Marjorie’s garden is a clearing in the woods. Cultivated areas, including the vegetable garden, perennial bed and several native woody species that we have planted over the years, are surrounded by a forest of mostly spruce, fir and birch. The forest provides protection for the garden’s wildlife visitors, including birds, red squirrels and chipmunks.
In early August, the garden becomes a festival of birds fattening up for migrations south. The black oil sunflower seed feeders on the porch empty at three times the rate of any other time of year as hordes of bright yellow goldfinches join the ever-present chickadees and nuthatches. The goldfinches split their time between the feeders and sunflower heads that tower over the vegetable garden.
Meanwhile, the pithy branches of common elderberry bow under the weight of white-throated sparrows feasting on purple berries; tree tops are filled with vireos and warblers searching for caterpillars; and juvenile hermit thrushes, the same youngsters that took every berry from the back-porch red elder last month, forage in the highbush blueberries.
An avid birder since my youth, I enjoy this August bird frenzy and take particular delight in seeing rare visitors to the garden. In the past week I have seen both black-and-white warblers and northern parula warblers, two species rarely seen during the rest of the year, darting in and out of sight in the canopy of the garden’s oldest pin cherry.
On hot August afternoons, Reilly the Brittany, having learned the futility of giving chase, sits at a corner of the porch watching red squirrels and chipmunks dart back and forth to scavenge seeds dropped by nuthatches in the mysterious way these birds grade a seed’s worth. Nothing goes to waste.
For me, this is the reason for gardening, knowing that our garden not only provides us fresh fruits and vegetables for half of the year and the beauty of native plants in every season, but it also nourishes such a wide diversity of wildlife.
Coexistence with the garden’s wildlife was tested last week, however, when I noticed a red squirrel’s interest in our sole Reliance peach tree’s immature fruits. As an old Georgia boy with fond memories of fresh peaches and homemade peach ice cream, I have been anxiously waiting for this tree, planted in spring of 2008, to bear fruit. With only 20 young peaches starting to show color, I took offense at the squirrel’s interest and decided to place a net around the lower half of the tree, securing it all around with stones to keep squirrels from reaching the trunk. I used the remaining netting to cover the two largest and most productive Patriot highbush blueberry bushes.
The next morning, there were two sparrows trapped within the net apron surrounding the peach tree. As I approached, they panicked and became tangled within the netting. After freeing them, I immediately took down the entire net and threw it away.

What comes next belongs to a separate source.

Computed values

Within HSE06 on r²SCAN geometries, a Ga atom (neighbours O at 1.75, 1.77 and 1.79 Å; nearest metal Zn at 3.19 Å; 2.48 Å from the defect) at an O vacancy (charge +2; the missing O was bonded to 2 In and 1 Ga; nearest metals In at 2.4 Å, Ga at 2.5 Å, In at 2.6 Å, Ga at 3.2 Å and In at 3.4 Å) in a-InGaZnO4 at a low density of 5.24 g/cm³ (remark: such values missed their lab check; a learned potential made the glass) is found to have a ⁷¹Ga quadrupolar coupling constant C_Q of 64.6 MHz and an asymmetry parameter of the nuclear quadrupole interaction of 0.33. Within CCSD(T)//ωB97X-D3(BJ), the gas-phase dissociative ionization e⁻ + SnH3Et → SnH3⁺ + C2H5 + 2 e⁻ (remark: not checked against measurements) is found to have a thermochemical threshold at 0 K of 10.39 eV. cyclo[C(C(CH2)(CH3))CHCHC(CH2)CHCH] adsorbed on Ru(0001) was studied in RPBE//rev-vdW-DF2 (remark: the same calculation in rev-vdW-DF2 missed its lab check), where its ΔE_form (ref. CH4(g) and H2(g)) equals 10.66 eV. An Al atom (bonded to 2 C and Cl, and to O of the surface) of intact adsorbed AlMe2Cl on Ir(111), with a quarter layer of O in fcc hollows (2×2) (coverage 0.98 per nm²) was studied in r²SCAN ΔSCF on r²SCAN+rVV10 geometries (remark: not checked against measurements; at best metastable, as a reacted form is lower), where its Al 2p3/2 CLS (reference: Al bonded to 2 C and Cl in AlMe2Cl gas, WF of the adsorbate-free surface added) equals -2.17 eV, its initial-state part of the Al 2p3/2 shift (relative to Al bonded to 2 C and Cl in gaseous AlMe2Cl, after adding the adsorbate-free surface's work function) equals -0.12 eV and its final-state (screening) part of the Al 2p3/2 shift (relative to Al bonded to 2 C and Cl in gaseous AlMe2Cl, after adding the adsorbate-free surface's work function) equals -2.05 eV. atomic O adsorbed on α-quartz SiO2(10-10) with 7.6 vicinal silanols per nm² (θ = 0.76 nm⁻²) was studied in r²SCAN+rVV10 (remark: this method missed its lab check; at best metastable, as a reacted form is lower in r2SCAN+rVV10; a bond of the surface opens), where its adsorbate binding energy Eb (more negative = stronger binding) equals -1.20 eV and its E_ads (vs. ½ O2) equals 1.64 eV. a vacancy on an O site in a stack of amorphous ZrO2 with TiN(001) electrodes on both sides (distance to the outermost electrode plane 2.0 Å, interface 1, neighbours: 1 Ti, 3 Zr, sheet density 8.6×10¹³ cm⁻²) was studied in HSE06 (remark: one site in one model), where its number of electrons transferred from the defect to the electrode (Bader) equals 0.94. Within HSE06, the oxygen-oxygen pair (O_C–O_C) in 4H-SiC (4H polytype, charge -1, spin 1/2, on the hexagonal site of C and the hexagonal site of C, about C1 symmetry, nucleus: Si with 3 C at 1.90 to 1.95 Å, 2.98 Å from the atom with the most spin) (remark: the isotropic part lacks core polarization) is found to have a ²⁹Si principal hyperfine coupling constant (smallest in magnitude) of -142 MHz, a ²⁹Si A-tensor principal component of second-largest magnitude of -145 MHz and a ²⁹Si A-tensor eigenvalue of greatest magnitude of -181 MHz. fcc Cu(110) with an ordered (1×1) O monolayer ((1×1) surface cell) was studied in PBEsol + Boltzmann transport (remark: the same calculation in r2SCAN missed its lab check; the layer's order was imposed; the layer has no moiré or disorder to scatter from), where its diffuse scattering fraction 1 - p (0 for specular scattering) equals 0.271, its ⟨Δρ·d⟩ per surface, average over current directions, thick film equals 3.55 μΩ cm nm, its (ρ − ρ_bulk)·d per surface of a thick film, current parallel to [1-10] equals 3.00 μΩ cm nm and its (ρ − ρ_bulk)·d per surface of a thick film, current parallel to [001] equals 4.11 μΩ cm nm. An O atom (bonded to 1 Si at 1.64 Å and 2 Hf at 2.12 to 2.31 Å; 2.6 Å from the defect's centre; 0.2 Å into the amorphous SiO2 from the interface) at interstitial H (charge -1; 0.5 Å into the amorphous SiO2 from the interface) in a stack of amorphous HfO2 on amorphous SiO2 was studied in r²SCAN ΔSCF on HSE06 geometries (remark: atoms' shifts narrowly missed their lab check; one small model of the interface; includes a wider rearrangement of the stack; includes this model's interface dipole), where its O 1s chemical shift from the average binding energy in the bulk-like region of the amorphous HfO2 in the absence of the defect equals 0.73 eV. Within r²SCAN-D4/SMD//B3LYP-D4, NH3-mediated Ti–O bond scission in the TiO2 model cluster Ti(OH)3-OTi(OH)3 in water (microsolvated by 3 extra waters, 1 mol/L etchant, metal binds the entering ligand first) (remark: this method missed its lab check; includes the metal's uptake of water; the metal may hold too few waters; forms with a further bridge, which can be much lower, were left out) is found to have a ΔGRC relative to isolated reactants (T = 25 °C) of -21.8 kJ mol⁻¹, a relative Gibbs energy of TS1 (Ti-N formation, 25 °C, separated reactants taken as zero) of 22.7 kJ mol⁻¹, a ΔG of the first intermediate (bond unbroken, new non-aqua ligand on the metal) vs. separated reactants at 25 °C of 0.5 kJ mol⁻¹, a Gibbs free energy change from the isolated reactants to the second transition state (hydrogen transfer) at 25 °C of 27.9 kJ mol⁻¹, a second-intermediate free energy referenced to the free reactants (bond not yet broken, entering group other than water bonded to the metal, 25 °C) of 20.2 kJ mol⁻¹ and a ΔG‡ for Ti-O bond cleavage via TS3 measured from the separated reactants at 25 °C of 38.4 kJ mol⁻¹. Within optB88-vdW//rev-vdW-DF2, the decomposition of surface-bound MoOI2 to surface-bound MoOI and I on Mo(110) with 10.7 coadsorbed O atoms per nm² (periodic surface cell of 1.12 square nanometres) (remark: this method puts whole depositions too far uphill; the layer rearranges into a higher form than its reference, and a lower one may exist; an adsorbed state may be short-lived; the layer has a lower arrangement that the search missed) is found to have a surface reaction energy ΔE, each adsorbate in its own cell of -0.46 eV. Within PW6B95-D3(BJ)//ωB97X-D3(BJ), the vapor-phase abstraction reaction of SiCl(CH3)3 with hydrogen atoms producing Si(CH3)3 and HCl (remark: the same calculation in ωB97M-V missed its lab check on activation energies) is found to have a 298 K activation enthalpy for the doublet channel measured from the separated-reactant asymptote of 68.5 kJ mol⁻¹. The removal of one surface atom as HfCl4(g) on rearranged form of bare monoclinic HfO2(001), after adsorbing 5.7 HCl per nm² (1.05 nm² cell) was studied in r²SCAN+rVV10 (remark: not checked against measurements; a rebuilt layer, which a real surface needn't reach; an upper bound), where its ΔE_removal at the most favorable site found, with any ligands drawn from the surface equals 4.52 eV. A fluorine dopant on an oxygen site (F_O) in α-Al2O3 (charge 0, spin 1/2, about C2 symmetry, nucleus: Al with 6 O at 1.86 to 1.99 Å, 3.51 Å from the atom with the most spin, mean of 2 alike) was studied in DD-PBE0 on HSE06 geometries (remark: this charge is never the stable one), where its ²⁷Al quadrupolar coupling constant equals 2.09 MHz and its site spin magnetisation (Voronoi-cell integration) equals 0.003 electrons. Within r²SCAN+rVV10, the reaction H* + H* → H2(g) (recombinative desorption) at two bonded surface atoms (Si-H and Si-H) on (110) face of silicon capped with hydrogen atoms (1.25 nm² simulation cell) is found to have a ZPE correction to Ea of -0.11 eV and a zero-point vibrational energy (ZPVE) correction to the reaction energy for forming the separated products of -0.16 eV. A Ga atom (bonded to 4 O; 2.92 Å from the defect) at interstitial H (charge -1; as H on metal; nearest metals In at 1.7 Å, Ga at 2.9 Å, In at 3.0 Å, In at 3.4 Å and In at 3.4 Å) in a-InGaZnO (In:Ga:Zn = 3:1:2) was studied in LAK on r²SCAN geometries (remark: such values missed their lab check; a learned potential made the glass; usually not the lowest form at this charge; the sign means little, as η is near 1), where its ⁷¹Ga quadrupolar coupling constant C_Q equals -9.6 MHz. Within r²SCAN+rVV10, a Cl atom (bonded to Si of the surface) of reacted SiMeCl3 (split into CH3Cl2Si (on Ni and Si) and Cl (on Si)) on clean NiSi(010) (Pnma setting, b the shortest axis) (θ = 0.89 nm⁻²) (remark: the thin slab distorts; the surface is metastable, as it has a lower form; other products may be lower) is found to have a length of the Cl-Si bond to the substrate of 2.11 Å and a height above the topmost non-hydrogen atom of the adsorbate-free surface of 2.0 Å. the reaction Al(N(CH3)2)2(iPr-amd)* → Al(N(CH3)2)2* + iPr-amd* on Al/Ni-terminated NiAl(110) (iPr-amd: N,N'-diisopropylacetamidinate) was studied in harmonic transition-state theory on RPBE//rev-vdW-DF2 (remark: the barrier may be too low, as DFT didn't follow the whole path; the reactant is unbound in this method, so this means little), where its decadic logarithm of the forward rate coefficient in s⁻¹ at 200 °C equals 1.2, its decadic logarithm of the forward rate coefficient in s⁻¹ at 300 °C equals 3.1 and its decadic logarithm of the forward rate coefficient in s⁻¹ at 400 °C equals 4.5. the reaction SiH3CH3* → SiH2CH3* + H* on Si-terminated PtSi(011) (axes b < a < c) was studied in rev-vdW-DF2, where its Si-H bond length in the transition state (breaking bond) equals 1.71 Å, its transition-state imaginary-mode wavenumber with immobile slab atoms, sign dropped equals 226 1/cm, its net Bader charge of the adsorbate at the transition state equals -0.13 e and its ZPE correction to the forward barrier equals -0.04 eV. a layer of OH adsorbed on the (001) face of beta-Mo2N terminated by both molybdenum and nitrogen (periodic surface cell of 1.08 square nanometres) was studied in RPBE//rev-vdW-DF2 (remark: not checked against measurements), where its E_f per adsorbate at 0.9 nm⁻² (average, referenced to H2O(g) and H2(g)) equals -0.53 eV, its E_f per adsorbate at 3.7 nm⁻² (average, referenced to H2O(g) and H2(g)) equals -0.75 eV, its E_f per adsorbate at 5.6 nm⁻² (average, referenced to H2O(g) and H2(g)) equals -0.72 eV, its E_f per adsorbate at 7.4 nm⁻² (average, referenced to H2O(g) and H2(g)) equals -0.69 eV, its E_f per adsorbate at 9.3 nm⁻² (average, referenced to H2O(g) and H2(g)) equals -0.68 eV and its E_f per adsorbate at 11.1 nm⁻² (average, referenced to H2O(g) and H2(g)) equals -0.62 eV. Within HSE06 on r²SCAN geometries, an In atom (neighbours O at 2.13, 2.20, 2.22, 2.33 and 2.34 Å; H at 1.75 Å; nearest metal Zn at 3.03 Å; 1.75 Å from the defect) at interstitial H (charge -1; as H on metal; nearest metals In at 1.8 Å, Ga at 2.6 Å, Zn at 2.7 Å, Zn at 2.7 Å and In at 2.7 Å) in a-InGaZnO (In:Ga:Zn = 2:1:1) (remark: such values missed their lab check, which had only other elements; a learned potential made the glass; usually not the lowest form at this charge; includes a lasting rearrangement of the glass) is found to have a ¹¹⁵In NMR quadrupolar coupling parameter C_Q of -416 MHz and an asymmetry parameter of the nuclear quadrupole interaction of 0.57. Within scalar-relativistic r²SCAN, an isolated neutral Tc–Tl atom pair (lowest-energy electronic solution found, vs. two non-interacting atoms) (remark: not checked against measurements; r2SCAN's free Tc atom has a configuration that isn't the lowest in CCSD(T); lacks spin-orbit coupling, which matters here) is found to have an E_int at R = 1.1 Å of 183.8 eV, an E_int at R = 1.2 Å of 121.2 eV, an E_int at R = 1.3 Å of 80.65 eV, an E_int at R = 1.4 Å of 54.01 eV, an E_int at R = 1.5 Å of 36.05 eV and an E_int at R = 1.6 Å of 23.70 eV. Within r²SCAN+rVV10 with PBEsol's Born charges and ε∞, rutile-phase TiO2 containing 4 In and 4 Ta in place of Ti atoms per 8 formula units (lowest arrangement found, stress-free, space group P-421m, the ideal rutile cell's axes a ≤ b, single domain at 0 K and fixed strain) (remark: this method missed its lab check; undoped rutile TiO2 comes out much too soft) is found to have a directionally averaged static relative permittivity εr of 28.1, a static εr (E ∥ a) of 31.9, a static dielectric constant along b of 31.9 and an εc(0) of 20.5. Within ωB97M-V//ωB97X-D3(BJ), the gas-phase reaction MoO2Cl2 + CH3OH → MoO2(CH3O)Cl + HCl (remark: this method missed its lab check on transition metals' reaction enthalpies) is found to have an enthalpy of reaction at 298 K of 2.0 kJ mol⁻¹, a ΔG of reaction at 100 °C and 1 bar of 4.0 kJ mol⁻¹, a ΔG of reaction at 200 °C and 1 bar of 5.1 kJ mol⁻¹, a ΔG of reaction at 300 °C and 1 bar of 6.1 kJ mol⁻¹ and a ΔG of reaction at 400 °C and 1 bar of 7.2 kJ mol⁻¹.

A day later, while harvesting blueberries, I nearly stepped on a chipmunk tangled in netting. It had rained during the night and the poor animal looked more like a wet rag than anything alive, motionless until I tugged at the net.
I ran to the house for scissors and separated the chipmunk from the net, then worked for several minutes to carefully cut away rings of netting around its neck and front legs. I wrapped the chipmunk, now and forever named Theodore, in a towel and placed him in a large clay pot on the porch, adding a handful of blueberries and sunflower nuts.
Theodore dried in the sun, snuggled within folds of the towel, eating blueberries. Later that afternoon, he jumped out of his pot and joined his comrades in scavenging seeds. While he recovered, I removed the netting from both blueberry plants and threw it away.
Lesson learned, twice. I regret my avarice, content to share Marjorie’s garden, including peaches and blueberries, with birds, chipmunks and all other creatures that live there. I’ll sleep better at night.